**YOUR GOAL**. Everything in the data below should be restated word for word.

□ □ □

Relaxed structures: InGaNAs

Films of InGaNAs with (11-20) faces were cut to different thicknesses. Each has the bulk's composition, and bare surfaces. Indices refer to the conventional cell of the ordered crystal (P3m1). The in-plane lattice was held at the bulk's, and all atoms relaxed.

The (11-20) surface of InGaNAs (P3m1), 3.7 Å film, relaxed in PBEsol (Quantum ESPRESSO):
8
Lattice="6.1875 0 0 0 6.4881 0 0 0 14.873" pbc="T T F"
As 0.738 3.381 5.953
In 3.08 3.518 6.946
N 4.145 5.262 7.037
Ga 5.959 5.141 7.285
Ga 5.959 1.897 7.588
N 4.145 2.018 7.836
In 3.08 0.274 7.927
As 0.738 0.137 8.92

□ □ □

**ANSWER BOX**.
Relaxed structures: InGaNAs

Films of InGaNAs with (11-20) faces were cut to different thicknesses. Each has the bulk's composition, and bare surfaces. Indices refer to the conventional cell of the ordered crystal (P3m1). The in-plane lattice was held at the bulk's, and all atoms relaxed.

The (11-20) surface of InGaNAs (P3m1), 3.7 Å film, relaxed in PBEsol (Quantum ESPRESSO):
8
Lattice="6.1875 0 0 0 6.4881 0 0 0 14.873" pbc="T T F"
As 0.738 3.381 5.953
In 3.08 3.518 6.946
N 4.145 5.262 7.037
Ga 5.959 5.141 7.285
Ga 5.959 1.897 7.588
N 4.145 2.018 7.836
In 3.08 0.274 7.927
As 0.738 0.137 8.92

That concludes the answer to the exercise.